Narrow Roads Are Causing Problems

MOUNDSVILLE – As the oil and gas industry continues to grow in Marshall County, so does the amount of truck traffic on narrow, dilapidated roads traveling to operation sites in some of the most rural parts of the county.

The combination of small country roads and heavy trucks sometimes driven by workers unfamiliar with the area has resulted in numerous instances of large vehicles running off the road, getting stuck or rolling over on narrow turns.

Marshall County Sheriff Kevin Cecil said accidents of this nature have been keeping his staff busy since the industry has boomed in the region. So far, not much has been done to prevent it either, he said.

“There are suggested routes for these trucks, but there is nothing preventing them from taking the smaller roads,” Cecil said. “It’s very frustrating. People look to us for answers, but we don’t have the ability to limit trucks on the road.”

Truck accidents that cause roads to shut down are not only a headache for drivers, but can also keep emergency personnel who drive ambulances or fire trucks from reaching a location quickly, as detours on the rural roads usually mean tacking on an extra 20-30 minutes of travel time.

A solution could be as simple as putting up a sign warning drivers which roads are dangerous for big trucks. Cecil said Fork Ridge Road was a hot spot for truck accidents until warning signs were recently installed advising drivers to avoid the hill. These warnings have almost eliminated truck problems in that area, he said.

Cecil hopes the West Virginia Division of Highways will invest in putting up more signs around the county to help combat truck problems.

“It goes to Charleston to make those kind of decisions,” Cecil said. “I’ve written the DOH asking to look into it, to look into the conditions and come up with an alternate plan. Signage would go a long way.”

However, Brent Walker, director of the West Virginia Department of Transportation, said the problem isn’t necessarily limited to trucks working for the oil and gas industry.

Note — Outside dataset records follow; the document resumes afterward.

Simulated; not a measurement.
{"formula": "MgTi4Pt5", "space_group": "P4/mmm", "property": "orbital make-up of the electronic states", "method": {"name": "r²SCAN, with Löwdin's projections of the states", "program": "our DFT code", "known_error": "In our tests on 61 crystals, our DFT code and VASP agreed within 0.05 eV on a centre and 1 point on a share nine times in ten, but another choice of orbitals often changes a share by 10 to 60% of itself, and typically moves a centre by 0.1 eV, or by 0.3 for an early metal's d and 0.7 for a metal's p."}, "notes": ["Our DFT code projects the states on free atoms' orbitals, made orthogonal by Löwdin's method, and our own script averages over energy, so counts and shares are approximate.", "A shell's centre is the mean energy of the middle 80% of its filled states, over all its element's atoms, and its marks are the means around their 10% and 90% points. Its count includes its share of the bonds, so a formally empty shell has one too.", "Energies are from the Fermi level, and states are counted down to −12 eV, or −17 for Ti 3d. A shell may have gaps between its marks, so its centre is a mean and needn't be a level. Weight in a distant band can pull a mark far out, and the centre too.", "Densities of states are of both spins, and are converged to about 5%, except beside narrow peaks and in dips. Those at the Fermi level are averaged over about 0.1 eV, so beside a steep edge they take in its tail.", "The rest of the states lies in shells that aren't named, such as most elements' outer s, or in no orbital, as between the atoms. Most metals' empty p shells aren't projected on, so their neighbours' counts and shares take in part of that weight.", "These states are calculated without spin–orbit coupling, which would split Pt 5d.", "The remaining notes are on the crystal's structure and ground state.", "r²SCAN can give a metal moments that are too large, or that the real one lacks, and can choose the wrong order."], "caution": "The crystal's structure or ground state is in some doubt; see the notes after the results.", "values": {"filled_shells": {"Ti 3d": {"electrons_per_atom": 2.8, "centre_eV": -2.22, "lower_mark_eV": -5.4, "upper_mark_eV": -0.3}, "Pt 5d": {"electrons_per_atom": 9.0, "centre_eV": -4.09, "lower_mark_eV": -5.7, "upper_mark_eV": -2.3}}, "states_at_the_fermi_level_per_eV_per_atom": 0.49, "mean_states_per_eV_per_atom_in_ranges_from_the_fermi_level": {"−1.5 to 0 eV": 0.65, "−0.3 to 0 eV": 0.52, "0 to 0.3 eV": 0.52, "0 to 1.5 eV": 0.89}, "shares_at_the_fermi_level_percent": {"Ti 3d": 67, "Pt 5d": 20, "the rest": 14}, "states_at_the_fermi_level_per_eV_per_atom_of_its_element": {"Ti 3d": 0.81, "Pt 5d": 0.19}}, "structure": {"cell": {"a": 2.844, "c": 19.038}, "sites": [["Mg", "1a", 0, 0, 0], ["Ti", "2g", 0, 0, 0.1971], ["Ti", "2g", 0, 0, 0.399], ["Pt", "1d", 0.5, 0.5, 0.5], ["Pt", "2h", 0.5, 0.5, 0.1004], ["Pt", "2h", 0.5, 0.5, 0.2983]], "relaxed_in": "r²SCAN", "starting_structure": "a calculated one from the Alexandria database"}, "ground_state": {"method": "r²SCAN", "program": "our DFT code", "energy_above_hull_meV_per_atom": 14, "magnetic_order": "antiferromagnetic", "kind_of_order_is_decided_in_this_method": false}, "notes_on_the_results": {"notes": ["Within 1.5 eV of the Fermi level the density of states, per eV and atom and averaged over about 0.1 eV, is highest (1.30) at +1.15 eV. Within 1.5 eV of the Fermi level it is lowest (0.49) at the Fermi level.", "The remaining notes are on the crystal's structure and ground state.", "The magnetic order is undecided, since the lowest states are too close to rank with confidence."]}, "run_times": {"this_property": ["Our DFT code, r²SCAN single point with density of states (20 atoms, 432 k-points, 1,587-point k-mesh for the density of states, spin-polarised): 1.7 min on 16 vCPUs (Intel Xeon)."]}}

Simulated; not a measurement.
{"formula": "CsLuZnTeSe2", "space_group": "Cmcm", "property": "Bader charges", "method": {"name": "r²SCAN+rVV10, with Bader's analysis of the density", "program": "our DFT code", "known_error": "In our tests on over 100 crystals, our DFT code's and VASP's mean charges of an element differed by 0.01 e in the median, and by about 0.3 e at most, in perchlorates, where our DFT code's match a calculation with all the electrons."}, "notes": ["A Bader charge is not an oxidation state: in a salt it's usually smaller, and in an alloy it also counts how the atoms share the space.", "Our own script averages the atoms' charges, and gives any maximum of the density on a bond between two like atoms of a non-metal or metalloid to those atoms.", "The values leave out spin–orbit coupling.", "The remaining notes are on the crystal's structure and ground state.", "The gap in r²SCAN+rVV10 is typically 20 to 30% too narrow, by our tests.", "With spin–orbit coupling a gap in r²SCAN+rVV10 is usually too narrow, so it needn't be nearer the real one than the gap without."], "structure": {"cell": {"a": 4.143, "b": 16.52, "c": 11.152}, "sites": [["Cs", "4c", 0, 0.2378, 0.25], ["Lu", "4a", 0, 0, 0], ["Zn", "4c", 0, 0.5315, 0.25], ["Te", "4c", 0, 0.9286, 0.25], ["Se", "8f", 0, 0.3919, 0.5635]], "relaxed_in": "r²SCAN+rVV10", "starting_structure": "a calculated one from the Open Quantum Materials Database"}, "values": {"mean_charges_e": {"Cs": 0.8, "Lu": 1.9, "Zn": 0.63, "Te": -0.98, "Se": -1.18}, "mean_basin_volumes_Å3": {"Cs": 39.2, "Lu": 14.9, "Zn": 14.7, "Te": 41.8, "Se": 38.8}}, "ground_state": {"method": "r²SCAN+rVV10", "program": "our DFT code", "energy_above_hull_meV_per_atom": 27, "magnetic_order": "none"}, "run_times": {"this_property": ["Our DFT code, r²SCAN+rVV10 single point with Bader charges (12 atoms, 120 k-points): 71 s on 4 vCPUs (Intel Xeon)."]}}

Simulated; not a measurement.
{"formula": "Na4TlRh3O8", "space_group": "R-3m", "property": "orbital make-up of the electronic states", "method": {"name": "r²SCAN, with Löwdin's projections of the states", "program": "our DFT code", "known_error": "In our tests on 61 crystals, our DFT code and VASP agreed within 0.05 eV on a centre and 1 point on a share nine times in ten, but another choice of orbitals often changes a share by 10 to 60% of itself, and typically moves a centre by 0.1 eV, or by 0.3 for an early metal's d and 0.7 for a metal's p."}, "notes": ["Our DFT code projects the states on free atoms' orbitals, made orthogonal by Löwdin's method, and our own script averages over energy, so counts and shares are approximate.", "A shell's centre is the mean energy of the middle 80% of its filled states, over all its element's atoms, and its marks are the means around their 10% and 90% points. Its count includes its share of the bonds, so a formally empty shell has one too.", "What a shell has below the lowest energy that is counted, as in the 2s bands of N, O and F, is left out, so its count can be short.", "Energies are from the valence-band top, and states are counted down to −12 eV, or −17 for Tl 6s. A shell may have gaps between its marks, so its centre is a mean and needn't be a level. Weight in a distant band can pull a mark far out, and the centre too.", "The shares of the highest filled and the lowest empty state are means over any states that are degenerate with them. Those within 0.3 eV can differ, since a flatter band nearby can outweigh that state.", "The rest of the states lies in shells that aren't named, such as most elements' outer s, or in no orbital, as between the atoms. Most metals' empty p shells aren't projected on, so their neighbours' counts and shares take in part of that weight.", "These states are calculated without spin–orbit coupling, which would split Tl 6p.", "The remaining notes are on the crystal's structure and ground state.", "In our tests on compounds of Rh, Ir, Pd, Pt or Au with oxygen or a halogen, the gap in r²SCAN was typically 30 to 50% narrower than HSE06's, which may itself be too wide."], "values": {"filled_shells": {"Tl 6s": {"electrons_per_atom": 0.9, "centre_eV": -5.9, "lower_mark_eV": -7.6, "upper_mark_eV": -0.9}, "Tl 6p": {"electrons_per_atom": 0.7, "centre_eV": -4.78, "lower_mark_eV": -6.0, "upper_mark_eV": -2.2}, "Rh 4d": {"electrons_per_atom": 7.3, "centre_eV": -2.24, "lower_mark_eV": -5.7, "upper_mark_eV": -0.4}, "O 2p": {"electrons_per_atom": 5.0, "centre_eV": -3.91, "lower_mark_eV": -5.9, "upper_mark_eV": -1.3}}, "shares_within_0.3_eV_of_the_valence_band_top_percent": {"Rh 4d": 66, "O 2p": 31, "Tl 6s": 1, "Tl 6p": 1, "the rest": 2}, "shares_within_0.3_eV_of_the_conduction_band_bottom_percent": {"Rh 4d": 57, "O 2p": 24, "Tl 6p": 2, "Tl 6s": 1, "the rest": 16}, "shares_of_the_highest_filled_state_percent": {"Rh 4d": 65, "O 2p": 33, "Tl 6p": 1, "the rest": 1}, "shares_of_the_lowest_empty_state_percent": {"Rh 4d": 56, "O 2p": 15, "Tl 6p": 6, "the rest": 23}}, "structure": {"cell": {"a": 6.369, "c": 15.605}, "sites": [["Na", "3a", 0, 0, 0], ["Na", "9e", 0.5, 0, 0], ["Tl", "3b", 0, 0, 0.5], ["Rh", "9d", 0.5, 0, 0.5], ["O", "6c", 0, 0, 0.2318], ["O", "18h", 0.1541, 0.8459, 0.097]], "relaxed_in": "r²SCAN", "starting_structure": "a calculated one from the Alexandria database"}, "ground_state": {"method": "r²SCAN", "program": "our DFT code", "energy_above_hull_meV_per_atom": 25, "magnetic_order": "none"}, "run_times": {"this_property": ["Our DFT code, r²SCAN single point with density of states (16 atoms, 5×5×5 k-mesh, 11×11×11 k-mesh for the density of states): 23 s on 16 vCPUs (AMD EPYC)."]}}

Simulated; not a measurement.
{"formula": "Fr2Pb2O3", "space_group": "I2_13", "property": "band gap", "method": {"name": "HSE06, without phonons or spin–orbit coupling, but for the values that name the coupling", "program": "dft", "known_error": "In our tests on 56 compounds of Tl, Pb or Bi, HSE06 without spin–orbit coupling missed the measured gap by 0.5 eV on average, and was usually too wide."}, "notes": ["The change that spin–orbit coupling makes to the gap is from HSE06 made self-consistent with it.", "In our tests on 16 gaps under 4 eV, HSE06 with the coupling was 0.2 eV narrower than measured on average, and it can be 1 eV narrower in an ionic crystal.", "The remaining notes are on the crystal's structure and ground state.", "Nearly all the compounds of Fr from which the hull is built are copies of like elements' compounds, so a missing competing phase is likelier than usual."], "structure": {"cell": {"a": 9.141}, "sites": [["Fr", "8a", 0.0027, 0.0027, 0.0027], ["Pb", "8a", 0.2369, 0.2369, 0.2369], ["O", "12b", 0.2515, 0, 0.25]], "relaxed_in": "r²SCAN+rVV10", "starting_structure": "a guess, made by putting other elements into another crystal's structure, with its cell estimated from like compounds, by learned potentials and a fit to DFT's volumes"}, "values": {"band_gap_eV": 2.5, "gap_type": "direct", "valence_top_at": "H", "conduction_bottom_at": "H", "least_direct_gap_eV": 2.5, "band_gap_with_spin_orbit_eV": 1.88, "least_direct_gap_with_spin_orbit_eV": 1.88}, "ground_state": {"method": "r²SCAN+rVV10", "program": "dft", "energy_above_hull_meV_per_atom": 0, "band_gap_eV": 2.02, "band_gap_with_spin_orbit_eV": 1.43, "magnetic_order": "none"}, "run_times": {"this_property": ["HSE06 single point with band energies, 2 runs (14 atoms, 3×3×3 k-mesh): 32 s (bands at 1 k-point) and 40 s (bands at 2 k-points) on 32 vCPUs (Intel Xeon).", "HSE06+SOC single point with band energies (14 atoms, 3×3×3 k-mesh, bands at 1 k-point): 52 min on 16 vCPUs (Intel Xeon).", "Together these used 15 vCPU-hours."]}}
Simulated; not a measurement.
{"formula": "Zr2CoZn16", "space_group": "R3m", "property": "magnetocrystalline anisotropy and orbital moments", "method": {"name": "r²SCAN with spin–orbit coupling, by second variation with a local stand-in for r²SCAN's exchange–correlation kernel in the spins' response", "program": "dft", "known_error": "On 20 ferromagnetic metals in our tests, given their measured structures and orders, it had the measured easy direction for 15 and the anisotropy constant within a factor of two for 10, but another order can reverse its sign."}, "notes": ["Orbital moments are means over a site's atoms, within atomic spheres, in second variation, and positive where parallel to the atom's spin.", "The finest k-mesh has 1,400 points, with 154 empty bands and a smearing of 0.1 eV.", "The anisotropy is for 0 K, and includes the dipolar energy. We haven't tested the orbital moments against measurements.", "An element's sites are numbered as they come in the structure.", "The remaining notes are on the crystal's structure and ground state.", "r²SCAN puts the magnetic metals Cr, Fe and Co too low in energy beside many of their compounds, so one that has been made can seem unstable, most of all where that element is among its competing phases.", "r²SCAN can give a metal moments that are too large, or that the real one lacks, and can choose the wrong order."], "caution": "Some of these results are doubtful; see the notes after them.", "values": {"anisotropy_constant_MJ_per_m3": -0.0058, "anisotropy_energy_meV_per_magnetic_atom": -0.01, "easy_plane_at_right_angles_to": "c", "direction_is_clear_of_the_k_point_error": false, "spin_magnetisation_T": 0.07, "orbital_moments_μB": {"spins along c": {"Zr1": -0.004, "Co": 0.078}, "spins along a": {"Zr1": -0.002, "Co": 0.079}}}, "structure": {"cell": {"a": 8.675, "c": 12.719}, "sites": [["Zr", "3a", 0, 0, 0], ["Zr", "3a", 0, 0, 0.3366], ["Co", "3a", 0, 0, 0.5643], ["Zn", "3a", 0, 0, 0.7648], ["Zn", "9b", 0.1618, 0.8382, 0.4967], ["Zn", "9b", 0.1628, 0.8372, 0.146], ["Zn", "9b", 0.1731, 0.8269, 0.8475], ["Zn", "18c", 0.0381, 0.371, 0.3297]], "relaxed_in": "r²SCAN", "starting_structure": "a calculated one from the Alexandria database"}, "ground_state": {"method": "r²SCAN", "program": "dft", "energy_above_hull_meV_per_atom": 39, "magnetic_order": "ferromagnetic"}, "notes_on_the_results": {"notes": ["Spin–orbit coupling is added to the collinear state by second variation. In r²SCAN the spin moments within atomic spheres are Zr1 −0.03, Co 1.68 μB.", "The spins come out lying in the plane at right angles to c. Along c they cost 0.010 meV per magnetic atom more, so K = −0.006 MJ/m³, to within about 0.046 from the k-points and their smearing. K is too near its error, so which direction is easier isn't settled.", "In meV per magnetic atom, the energy along a less that along c is made of −0.010 from spin–orbit coupling in second variation and +0.000 from the dipolar fields of every atom's moment (without a sample's shape). Half the change in each element's spin–orbit energy is Zr −0.003, Co −0.012, Zn +0.004. That splits what two elements cause together equally between them, and would add up to the first part if second order were exact.", "The anisotropy field 2|K|/M would be 0.208 T, but no field, magnetic hardness or energy product is given as a value, since K's sign isn't settled.", "The DFT code's own check of how the spins respond is poor here, so second variation may be far off a self-consistent result."]}, "run_times": {"this_property": ["r²SCAN single point with force-theorem magnetic anisotropy, 2 runs (19 atoms, 175 k-points, spin-polarised): 3.9 min and 11 min (1,400-point k-mesh for the non-self-consistent bands) on 16 vCPUs (Intel Xeon).", "pymatgen, Ewald sums of magnetic dipoles: 1 s on 4 vCPUs (Intel Xeon).", "Together these used 4.0 vCPU-hours."]}}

“They could be contractors or trucks making deliveries that aren’t associated with oil and gas,” Walker said. “What we’re finding is they are trucks with a job in Moundsville and have to go to Cameron or Fairmont and they are relying on GPS systems. It’s not limited to oil and gas.”

Walker said gas companies in the county work with coordinators from the DOT to create predetermined routes before making deliveries. He said trucks that get stuck on small roads are probably delivery trucks looking for shortcuts to make deliveries on time. They also might be using a GPS system designed for cars instead of specialized GPS systems for trucks that determine routes suitable for large vehicles.

“The responsibility is with the companies to follow those maintenance agreements and the predetermined routes,” Walker said. “If it’s one of (the oil and gas) trucks, they would not be very happy. I would say it might be contractors that aren’t part of that or general deliveries that rely too heavily on maybe not the right GPS.”

Walker said the state continues to monitor these accidents and will put up more warning signs if trucks keep getting stuck on certain roads.

“Whenever we get notice (of an incident,) crews go out and take a look,” Walker said. “We certainly want to continue to provide safety in this regard by giving trucks a heads up. There is some accountability on their part as well.”